You ignore their meltdowns and make the adult decisions that suit you. Bright and breezy “no darling, daddy is going to read you a lovely book so get your jammies on and get these teeth cleaned shall we? Show daddy what a big girl you are…” and then grey rock. Dad puts them to bed - similarly bright and breezy as if the meltdown and whining isn’t happening. If they get overwrought it’s lights out, silent cuddle, no words or negotiations.

The sooner you establish that adults are in charge, the sooner they get used to it and settle. If no one capitulates as a result of meltdowns they learn that it’s not going to get them what they want and tend to have fewer of them. If they’re genuinely upset, you don’t have to change tack, just soothe, keep calm and carry on.

Above all - don’t take it personally. Rejection is part of the boundary testing. But parental love is about boundaries and consistency over years and exhausting nights like that. Don’t let it get either of you down just keep going.
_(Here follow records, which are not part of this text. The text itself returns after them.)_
Te 19.544 7.827 -1.526
Te 16.008 9.982 -1.463
Y 9.201 -1.055 -0.019
Te 14.361 3.344 1.487
Te 21.861 3.417 1.549
Te 10.92 5.453 1.533
Te 18.389 5.658 1.455
Te 14.242 -1.117 1.594
Te 18.131 1.094 1.598
Te 7.037 3.389 1.628
Te 14.747 7.838 1.682
Te 10.287 -3.284 1.754
Te 6.769 -1.081 1.768
Te 10.554 1.138 1.776
Te 3.282 1.247 1.77
Y 16.979 3.501 3.027
Si 12.841 4.7 2.982
Si 16.159 -1.868 3.057
Y 20.713 1.139 3.303
Y 13.222 1.192 3.374
Y 9.486 3.564 3.5
Si 13.923 6.613 3.727
Si 17.398 -0.022 3.754
Si 9.856 -0.037 3.984
Te 15.788 1.421 5.138
Te 12.129 3.491 5.091
Te 19.252 -0.739 5.291

One interstitial Y atom (Si10Te30Y11, charge +2, atomic moments summing to 0.6 μB), relaxed in r2SCAN+rVV10:
51
Lattice="7.976 4.731 6.8381 10.6542 -6.6656 0.0031 7.6836 8.6008 -6.8288" pbc="T T T"
Te 10.646 5.428 -5.253
Te 7.112 7.546 -5.223
Te 14.203 3.164 -5.072
Si 9.039 6.736 -3.803
Si 16.394 6.669 -3.584
Y 9.385 3.226 -3.545
Y 5.711 5.443 -3.426
Y 16.707 3.059 -3.287
Y 13.034 5.374 -3.279
Y 20.564 5.484 -3.313
Y 13.478 9.911 -3.272
Si 13.409 1.876 -3.024
Si 10.181 8.588 -2.994
Te 11.714 -1.247 -1.775
Te 7.982 1.106 -1.806
Te 8.295 5.464 -1.735
Te 11.8 3.171 -1.573
Te 4.47 3.256 -1.586
Te 19.269 3.294 -1.561
Te 15.616 5.406 -1.558
Te 23.109 5.597 -1.614
Te 15.283 1.03 -1.55
Te 12.091 7.778 -1.545
Te 19.559 7.845 -1.546
Te 16.014 9.974 -1.473
Y 9.212 -1.062 -0.102
Te 18.384 5.656 1.445
Te 14.429 3.383 1.514
Te 21.862 3.418 1.539
Te 10.92 5.458 1.533
Te 14.239 -1.115 1.6
Te 18.094 1.118 1.61
Te 7.033 3.383 1.621
Te 10.29 -3.286 1.742
Te 14.726 7.852 1.666
Te 6.777 -1.097 1.758
Te 10.559 1.144 1.77
Te 3.281 1.243 1.769
Si 20.257 4.8 2.889
Si 12.854 4.713 2.974
Si 16.159 -1.871 3.056
Y 17.05 3.549 3.188
Y 20.684 1.169 3.302
Y 13.241 1.236 3.356
Y 9.503 3.568 3.49
Si 13.902 6.646 3.731
Si 17.388 -0.019 3.756
Si 9.86 -0.043 3.963
Te 12.137 3.51 5.097
Te 15.757 1.366 5.164
Te 19.241 -0.752 5.288

One interstitial Si atom (Si11Te30Y10, charge +2), relaxed in r2SCAN+rVV10:
51
Lattice="7.976 4.731 6.8381 10.6542 -6.6656 0.0031 7.6836 8.6008 -6.8288" pbc="T T T"
Te 10.618 5.405 -5.259
Te 7.137 7.54 -5.245
Te 14.173 3.106 -5.091
Si 12.288 0.011 -3.751
Si 9.038 6.721 -3.797
Si 16.478 6.712 -3.784
Y 9.444 3.243 -3.466
Y 16.754 3.172 -3.388
Y 13.091 5.425 -3.371
Y 5.761 5.543 -3.425
Y 20.43 5.493 -3.327
Y 13.463 9.783 -3.321
Si 13.439 1.883 -2.989
Si 10.157 8.555 -2.928
Te 11.515 -1.233 -1.68
Te 7.94 1.103 -1.652
Te 8.3 5.48 -1.698
Te 15.675 5.518 -1.696
Te 23.039 5.468 -1.665
Te 15.369 1.106 -1.551
Te 4.544 3.207 -1.625
Te 11.872 3.253 -1.556
Te 16.004 9.951 -1.562
Te 19.253 3.273 -1.519
Te 12.088 7.752 -1.522
Te 19.481 7.824 -1.512
Si 5.785 1.271 0.078
Te 10.305 -3.26 1.587
Te 6.823 -1.115 1.6
Te 14.168 -1.12 1.584
Te 14.447 3.349 1.555
Te 7.033 3.395 1.593
Te 10.913 5.534 1.564
Te 14.834 7.949 1.633
Te 18.02 1.103 1.698
Te 21.834 3.354 1.673
Te 18.326 5.538 1.66
Te 3.158 1.22 1.776
Te 10.669 1.227 1.753
Si 12.887 4.756 2.925
Si 16.039 -1.928 3.046
Y 20.551 1.168 3.434
Y 16.956 3.406 3.401
Y 13.242 1.212 3.459
Y 9.591 3.513 3.484
Si 14.044 6.65 3.608
Si 17.27 -0.099 3.806
Si 9.9 -0.006 3.836
Te 12.202 3.661 5.138
Te 19.17 -0.872 5.28
Te 15.733 1.278 5.273

One interstitial Si atom (Si11Te30Y10, charge +4), relaxed in r2SCAN+rVV10:
51
Lattice="7.976 4.731 6.8381 10.6542 -6.6656 0.0031 7.6836 8.6008 -6.8288" pbc="T T T"
Te 7.161 7.546 -5.354
Te 10.576 5.306 -5.305
Te 14.207 3.152 -5.123
Si 12.286 0.113 -3.84
Si 9.095 6.635 -3.812
Si 16.264 6.716 -3.676
Y 9.352 3.122 -3.417
Y 13.022 5.425 -3.42
Y 16.644 3.171 -3.298
Y 13.694 9.765 -3.343
Y 5.626 5.363 -3.211
Si 13.413 1.958 -3.004
Si 10.098 8.557 -2.988
Te 11.562 -1.122 -1.735
Te 23.109 5.375 -1.697
Te 8.293 5.523 -1.708
Te 7.946 1.12 -1.565
Te 11.848 3.302 -1.56
Te 19.239 3.307 -1.6
Te 15.591 5.492 -1.616
Te 12.053 7.801 -1.623
Te 16.115 9.814 -1.578
Te 15.335 1.143 -1.547
Te 4.434 3.219 -1.524
Te 19.56 7.77 -1.528
Si 11.252 -5.505 0.838
Te 10.375 -3.159 1.542
Te 6.823 -1.134 1.545
Te 18.335 5.57 1.549
Te 14.285 -1.134 1.599
Te 10.727 1.04 1.647
Te 3.052 1.131 1.578
Te 7.046 3.34 1.591
Te 14.421 3.433 1.573
Te 21.924 3.538 1.588
Te 10.866 5.569 1.654
Te 14.713 7.933 1.748
Te 18.023 1.157 1.76
Si 12.865 4.78 3.024
Si 16.173 -1.965 3.062
Y 20.675 1.411 3.319
Y 9.66 3.308 3.313
Y 13.311 1.224 3.402
Y 16.939 3.56 3.418
Y 12.879 -3.063 3.5
Si 10.022 -0.136 3.77
Si 17.179 -0.008 3.827
Si 14.005 6.638 3.836
Te 12.146 3.502 5.108
Te 8.674 5.821 5.109
Te 15.747 1.35 5.333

Elpheba · 06/03/2026 21:09

It’s basically gone on for 7 years here- of course they prefer me as I’m the main care giver but as we’re lucky enough to nearly always do bedtime together (both parents around) we’ve made it a rule to alternate bedtime stories/tooth brushing etc. and that helps I think- keeping it consistent and clear- nope daddy’s turn tonight as I’m with the other one and so on.

Avie29 · 06/03/2026 21:11

@notamorningpanda i found it was worse with my girls than my boys, my boys were generally mummy’s boys but never had that point blank refusal to let dad help like the girls, generally triggered around 3-4 same as your dc (2 yo is hitting it early but she was breastfed so i think thats why) you will be happy to know by about 5 it went as suddenly as it started and honestly am still none the wiser why 😂 just takes time, which is exhausting, yes my OH gets upset and frustrated when 2yo refuses him, i suppose being on either side of this phase is tough.